Judging exactly when a controller will be taxed too heavily may be more art than science, but certainly an increasing number of parts will have an effect on machine speed and ultimately, on the operations the application is to perform. One starting place for teasing out complexity versus simplicity is to ask about the high-level requirements.

Physical size (of the machine) may be another indicator of complexity:
  • By putting the embedded system closer to the operation/actuation-point, response times are quickened. There is less need for the central controller to be sorting smaller operations because the embedded system handles that task.
  • By putting the embedded system closer to the operation/actuation-point, manufacturing and service costs are brought down because less dedicated wiring is needed to enable communication with the central controller.

In fact, physical size raises a few more questions.

#2—How large is my application and how much processing power does it need?

A physically large machine requires more dedicated wiring to reach spatially-distributed points of operation from the central controller.

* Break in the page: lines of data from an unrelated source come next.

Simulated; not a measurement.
{"formula": "Sr2Ir5Ge4", "space_group": "Fmmm", "property": "Bader charges", "method": {"name": "r²SCAN, with Bader's analysis of the density", "program": "our DFT code", "known_error": "In our tests on over 100 crystals, our DFT code's and VASP's mean charges of an element differed by 0.01 e in the median, and by about 0.3 e at most, in perchlorates, where our DFT code's match a calculation with all the electrons."}, "notes": ["Sites are numbered by element in the order of the structure's list, and are given only where an element's atoms differ by 0.05 e or more.", "A Bader charge is not an oxidation state: in a salt it's usually smaller, and in an alloy it also counts how the atoms share the space.", "Our own script averages the atoms' charges, and gives any maximum of the density on a bond between two like atoms of a non-metal or metalloid to those atoms.", "Electrons between the atoms, as in an electride, count as an atom's unless the density has a maximum there.", "The values leave out spin–orbit coupling."], "structure": {"cell": {"a": 5.742, "b": 10.064, "c": 14.508}, "sites": [["Sr", "8i", 0, 0, 0.374], ["Ir", "4a", 0, 0, 0], ["Ir", "8e", 0.25, 0.25, 0], ["Ir", "8f", 0.25, 0.25, 0.25], ["Ge", "16m", 0, 0.1627, 0.1279]], "relaxed_in": "r²SCAN", "starting_structure": "a calculated one from the Alexandria database"}, "values": {"mean_charges_e": {"Sr": 1.44, "Ir": -0.86, "Ge": 0.35}, "charges_of_unlike_sites_e": {"Ir1": -0.85, "Ir2": -0.79, "Ir3": -0.94}, "mean_basin_volumes_Å3": {"Sr": 17.9, "Ir": 22.4, "Ge": 15.4}}, "ground_state": {"method": "r²SCAN", "program": "our DFT code", "energy_above_hull_meV_per_atom": 67, "magnetic_order": "none"}, "run_times": {"this_property": ["Our DFT code, r²SCAN single point with Bader charges (11 atoms, 480 k-points): 14 s on 16 vCPUs (AMD EPYC)."]}}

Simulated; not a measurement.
{"formula": "Zr2Co3Cu4", "space_group": "Fmmm", "property": "orbital make-up of the electronic states", "method": {"name": "r²SCAN, with Löwdin's projections of the states", "program": "our DFT code", "known_error": "In our tests on 61 crystals, our DFT code and VASP agreed within 0.05 eV on a centre and 1 point on a share nine times in ten, but another choice of orbitals often changes a share by 10 to 60% of itself, and typically moves a centre by 0.1 eV, or by 0.3 for an early metal's d and 0.7 for a metal's p."}, "notes": ["Our DFT code projects the states on free atoms' orbitals, made orthogonal by Löwdin's method, and our own script averages over energy, so counts and shares are approximate.", "A shell's centre is the mean energy of the middle 80% of its filled states, over all its element's atoms, and its marks are the means around their 10% and 90% points. Its count includes its share of the bonds, so a formally empty shell has one too.", "Energies are from the Fermi level, and states are counted down to −12 eV, or −17 for Zr 4d. A shell may have gaps between its marks, so its centre is a mean and needn't be a level. Weight in a distant band can pull a mark far out, and the centre too.", "Densities of states are of both spins, and are converged to about 5%, except beside narrow peaks and in dips. Those at the Fermi level are averaged over about 0.1 eV, so beside a steep edge they take in its tail.", "The rest of the states lies in shells that aren't named, such as most elements' outer s, or in no orbital, as between the atoms. Most metals' empty p shells aren't projected on, so their neighbours' counts and shares take in part of that weight.", "The remaining notes are on the crystal's structure and ground state.", "r²SCAN can give a metal moments that are too large, or that the real one lacks, and can choose the wrong order."], "structure": {"cell": {"a": 4.674, "b": 8.236, "c": 12.566}, "sites": [["Zr", "8i", 0, 0, 0.3741], ["Co", "4a", 0, 0, 0], ["Co", "8e", 0.25, 0.25, 0], ["Cu", "16m", 0, 0.1627, 0.1739]], "relaxed_in": "r²SCAN", "starting_structure": "a guess, made by putting other elements into another crystal's structure, and relaxing or resizing it with learned potentials"}, "values": {"filled_shells": {"Zr 4d": {"electrons_per_atom": 3.3, "centre_eV": -2.66, "lower_mark_eV": -5.2, "upper_mark_eV": -0.5}, "Co 3d": {"electrons_per_atom": 7.8, "centre_eV": -2.64, "lower_mark_eV": -4.5, "upper_mark_eV": -1.0}, "Cu 3d": {"electrons_per_atom": 9.7, "centre_eV": -3.39, "lower_mark_eV": -4.5, "upper_mark_eV": -2.2}}, "states_at_the_fermi_level_per_eV_per_atom": 0.56, "mean_states_per_eV_per_atom_in_ranges_from_the_fermi_level": {"−1.5 to 0 eV": 0.68, "−0.3 to 0 eV": 0.49, "0 to 0.3 eV": 0.55, "0 to 1.5 eV": 0.68}, "shares_at_the_fermi_level_percent": {"Co 3d": 38, "Zr 4d": 31, "Cu 3d": 7, "the rest": 23}, "states_at_the_fermi_level_per_eV_per_atom_of_its_element": {"Zr 4d": 0.79, "Co 3d": 0.65, "Cu 3d": 0.093}}, "ground_state": {"method": "r²SCAN", "program": "our DFT code", "energy_above_hull_meV_per_atom": 0, "magnetic_order": "ferromagnetic"}, "notes_on_the_results": {"notes": ["Within 1.5 eV of the Fermi level the density of states, per eV and atom and averaged over about 0.1 eV, is highest (1.11) at +1.00 eV. Within 1.5 eV of the Fermi level it is lowest (0.47) at −0.20 eV."]}, "run_times": {"this_property": ["Our DFT code, r²SCAN single point with density of states (9 atoms, 9×9×9 k-mesh, 17×17×17 k-mesh for the density of states, spin-polarised): 98 s on 16 vCPUs (AMD EPYC)."]}}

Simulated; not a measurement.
{"formula": "Ba4Au3Ge20", "space_group": "Pm-3n", "property": "sound speeds, the Debye temperature, and rough estimates of the thermal conductivity", "method": {"name": "Christoffel's equation for sound, starting from the crystal as relaxed in r²SCAN+D4", "program": "dft", "in_general": "The elastic constants, from strained cells in the ground state's own method, give the speeds and the Debye temperature. Cahill's model gives the conductivity of a glass, and Slack's formula a rough one for the crystal, with no scattering calculated and the anharmonicity guessed from Poisson's ratio. In our test on 51 measured crystals, with r²SCAN's elastic constants, Slack's was typically off by a factor of 2.6, either way. The ground state's own program gives the stresses. Our own scripts fit the elastic constants to them, and apply the published formulas."}, "values": {"longitudinal_sound_speed_of_a_polycrystal_in_km/s": null, "shear_sound_speed_of_a_polycrystal_in_km/s": null, "Debye_mean_of_the_sound_speeds_in_km/s": null, "highest_sound_speed_in_any_direction_in_km/s": null, "lowest_sound_speed_in_any_direction_in_km/s": null, "acoustic_impedance_of_a_polycrystal_in_MRayl": null, "Debye_temperature_from_the_elastic_constants_in_K": null, "least_lattice_thermal_conductivity_at_300_K_by_Cahill's_model_in_W/(m_K)": null, "lattice_thermal_conductivity_at_300_K_by_Slack's_formula_in_W/(m_K)": null}, "structure": {"cell": {"a": 10.801}, "sites": [["Ba", "2a", 0, 0, 0], ["Ba", "6c", 0.25, 0, 0.5], ["Au", "6d", 0.25, 0.5, 0], ["Ge", "16i", 0.1833, 0.1833, 0.1833], ["Ge", "24k", 0, 0.1169, 0.3084]], "relaxed_in": "r²SCAN+D4", "starting_structure": "a calculated one from the Materials Project"}, "notes_on_the_results": {"notes": ["Sound, from the elastic constants by the DFT code's r²SCAN+D4: not settled. By the program dftd4, D4's coefficients change steeply with the strain, as they do at a step in that term, so the stresses give no reliable elastic constants."]}, "run_times": {"this_calculation": ["r²SCAN+D4 relaxation in a fixed cell for the elastic constants (54 atoms, 7×7×7 k-mesh, 13 steps): 34 min on 32 vCPUs (AMD EPYC).", "r²SCAN+D4 relaxation in a fixed cell for the elastic constants, 2 runs (54 atoms, 7×7×7 k-mesh): 2.7 min (2 steps) and 3.8 h (7 steps) on 16 vCPUs.", "r²SCAN+D4 single point for the elastic constants (54 atoms, 7×7×7 k-mesh): 71 s on 16 vCPUs (AMD EPYC).", "dftd4, D4 dispersion coefficients under strain (54 atoms): 1 s on 4 vCPUs (Intel Xeon).", "Together these used 80 vCPU-hours."]}}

The cost of wiring multiple routes from machine extremities to the central controller can become expensive. A spatially large machine with distributed points of operation and control may be more cost effective to process information locally using distributed control.

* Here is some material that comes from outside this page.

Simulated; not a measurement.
{"formula": "Sr3LaIr8", "space_group": "R3m", "property": "plasma frequency and Fermi velocity", "method": {"name": "r²SCAN", "program": "The DFT code and BoltzTraP2 26.3.1", "known_error": "In our tests on 28 metals, its plasma frequencies missed the measured ones by 13% in the median and were mostly too high, most of all in the magnets Fe and FeSn, at 1.7 and 2.6 times the measured."}, "notes": ["BoltzTraP2 interpolated the bands from 1794 irreducible k-points. The sums over the Fermi surface are at 300 K, without spin–orbit coupling. The plasma frequency is Drude's, unscreened. All electrons are taken to have one mean free path λ, which isn't calculated. Correlations that make electrons heavier are left out.", "These are the figures of the magnetic order that is given, and can change much with that order."], "caution": "The crystal's structure or ground state is in some doubt; see the notes after the results.", "values": {"plasma_frequency_eV": 3.22, "rms_fermi_velocity_1e5_m_per_s": 3.31, "resistivity_times_mean_free_path_1e-16_ohm_m2": 18.3, "lowest_plasma_frequency_eV": 3.02, "highest_plasma_frequency_eV": 3.31, "resistivity_times_mean_free_path_along_best_axis_1e-16_ohm_m2": 17.7, "resistivity_times_mean_free_path_along_worst_axis_1e-16_ohm_m2": 19.8, "spin_polarisation_of_current_percent": 23}, "structure": {"cell": {"a": 5.447, "c": 26.67}, "sites": [["Sr", "3a", 0, 0, 0], ["Sr", "3a", 0, 0, 0.1238], ["Sr", "3a", 0, 0, 0.4972], ["La", "3a", 0, 0, 0.6234], ["Ir", "3a", 0, 0, 0.3113], ["Ir", "3a", 0, 0, 0.8112], ["Ir", "9b", 0.1663, 0.8337, 0.895], ["Ir", "9b", 0.1673, 0.8327, 0.3939]], "relaxed_in": "r²SCAN", "starting_structure": "a calculated one from the Alexandria database"}, "ground_state": {"method": "r²SCAN", "program": "dft", "energy_above_hull_meV_per_atom": 31, "magnetic_order": "ferromagnetic"}, "notes_on_the_results": {"notes": ["The plasma frequency is 3.31 eV in the ab plane and 3.02 along c, with a root mean square of 3.22.", "The resistivity times λ is 17.7 × 10⁻¹⁶ Ω m² in the ab plane and 19.8 along c, with a harmonic mean of 18.3.", "The mean plasma frequency is 2.52 eV for the majority spin and 2.00 eV for the minority spin, which add in squares. In these sums the two spins have 0.25 and 0.44 states per eV and atom, with root-mean-square velocities of 4.32 and 2.57 × 10⁵ m/s. With one relaxation time, the current's spin polarisation is 23%, in favour of the majority spin.", "The remaining notes are on the crystal's structure and ground state.", "DFT often gives a metal weak moments that the real one lacks, so this one's may not be real.", "Spin–orbit coupling takes the ground state's density of states at the Fermi level from 0.72 to 0.97 per eV per atom. So large a change may come from a sharp peak, and is then unreliable.", "Spin–orbit coupling takes the ground state's largest spin moment from 0.21 to 0.07 μB."]}, "run_times": {"this_property": ["r²SCAN single point with band energies, 13 runs (12 atoms, 500 k-points, spin-polarised): from 38 s (bands at 48 k-points) to 1.9 min (bands at 320 k-points) on 16 vCPUs (AMD EPYC), summing to 17 min.", "BoltzTraP2, band interpolation and Boltzmann transport, 5 runs (12 atoms): from 5 s (18 bands, 48 irreducible k-points) to 28 s (19 bands, 1,794 irreducible k-points) on 4 vCPUs, summing to 63 s.", "Together these used 4.6 vCPU-hours."]}}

Servicing a machine with multiple wiring paths can also be problematic. Tracing service issues across a spatially large machine with distributed wiring can be time-consuming. Plus, distributed control can add to the process power by adding multiple nodes of decision-making capability.

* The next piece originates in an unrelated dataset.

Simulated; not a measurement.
{"formula": "Sr4Hf3IrO12", "space_group": "P-1", "property": "Bader charges", "method": {"name": "r²SCAN, with Bader's analysis of the density", "program": "our DFT code", "known_error": "In our tests on over 100 crystals, our DFT code's and VASP's mean charges of an element differed by 0.01 e in the median, and by about 0.3 e at most, in perchlorates, where our DFT code's match a calculation with all the electrons."}, "notes": ["Sites are numbered by element in the order of the structure's list, and are given only where an element's atoms differ by 0.05 e or more.", "A Bader charge is not an oxidation state: in a salt it's usually smaller, and in an alloy it also counts how the atoms share the space.", "Our own script averages the atoms' charges, and gives any maximum of the density on a bond between two like atoms of a non-metal or metalloid to those atoms.", "Electrons between the atoms, as in an electride, count as an atom's unless the density has a maximum there.", "The values leave out spin–orbit coupling.", "The remaining notes are on the crystal's structure and ground state.", "Without a U, r²SCAN can turn an insulating oxide or halide with moments into a metal.", "The magnetic orders were compared without spin–orbit coupling, which is strong on Ir, and can change which is lowest.", "r²SCAN can give a metal moments that are too large, or that the real one lacks, and can choose the wrong order."], "caution": "The crystal's structure or ground state is in some doubt; see the notes after the results.", "values": {"mean_charges_e": {"Sr": 1.62, "Hf": 2.67, "Ir": 1.79, "O": -1.36}, "charges_of_unlike_sites_e": {"O1": -1.43, "O2": -1.43, "O3": -1.28, "O4": -1.3, "O5": -1.43, "O6": -1.28}, "mean_basin_volumes_Å3": {"Sr": 16.1, "Hf": 9.7, "Ir": 12.1, "O": 13.4}}, "structure": {"cell": {"a": 5.724, "b": 5.728, "c": 8.111, "alpha": 89.91, "beta": 90.11, "gamma": 90.4}, "sites": [["Sr", "2i", 0.0231, 0.5016, 0.2571], ["Sr", "2i", 0.4819, 0.0042, 0.7439], ["Hf", "1a", 0, 0, 0], ["Hf", "1b", 0, 0, 0.5], ["Hf", "1e", 0.5, 0.5, 0], ["Ir", "1h", 0.5, 0.5, 0.5], ["O", "2i", 0.0055, 0.9402, 0.7496], ["O", "2i", 0.2062, 0.2945, 0.9677], ["O", "2i", 0.2387, 0.2722, 0.531], ["O", "2i", 0.2681, 0.7661, 0.4714], ["O", "2i", 0.2946, 0.7943, 0.028], ["O", "2i", 0.4876, 0.4422, 0.2545]], "relaxed_in": "r²SCAN", "starting_structure": "a guess, made by putting other elements into another crystal's structure, and relaxing or resizing it with learned potentials"}, "ground_state": {"method": "r²SCAN", "program": "our DFT code", "energy_above_hull_meV_per_atom": 10, "magnetic_order": "ferromagnetic", "kind_of_order_is_decided_in_this_method": false}, "notes_on_the_results": {"notes": ["The remaining notes are on the crystal's structure and ground state.", "The magnetic order is undecided, since the lowest states are too close to rank with confidence.", "Spin–orbit coupling takes the ground state's density of states at the Fermi level from 0.09 to 0.11 per eV per atom.", "Spin–orbit coupling takes the ground state's largest spin moment from 0.47 to 0.27 μB."]}, "run_times": {"this_property": ["Our DFT code, r²SCAN single point with Bader charges (20 atoms, 360 k-points, spin-polarised): 3.7 min on 16 vCPUs (AMD EPYC)."]}}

#3—What is the total cost of ownership?

Though costs of smarter components are dropping, adding distributed control can initially be more expensive. But OEM system integrators routinely look at the total cost of ownership for guidance on when to steer toward distributed control. Total cost of ownership takes into account manufacturing costs and service costs along with the initial purchase cost. Performance is another factor in determining total cost of ownership. If the solution becomes more efficient and/or productive with distributed control when compared with centralized control, that is worth taking into account.


Wiring costs can be reduced with distributed control. Control signals pass on a CAN bus rather than require dedicated wiring. Savings is realized in both cost of materials as well as cost of assembly.

Service Costs

Tracing problems and finding fixes is quicker and easier with network systems versus tracing physical wires. Added benefits with distributed control include more uptime, improved productivity and safety as well as easier service.

#4—How will distributed control prepare our designs for growth?

There is no question that machinery is becoming more complex all the time. Handling that increased complexity can look like an investment in dedicated wiring and larger, more powerful central controllers. But distributed control breaks with that complexity-mindset by using communication across a CAN bus with easily-added embedded systems.

Adding more sensors and more hydraulic valves is a simpler matter when all communication is through a bus. Growing expectations about feedback, feedback signals and fidelity of control are much more easily handled with distributed control. And since most engines over 50 HP are digitized, networking make even more sense when considering the larger control picture.

The Benefits of Distributed Control

Smarter valves allow for more easily-designed and easily-altered control systems. Decentralized control is a way of physically breaking complex control problems into smaller control problems, and then solving them closer to the control operation itself.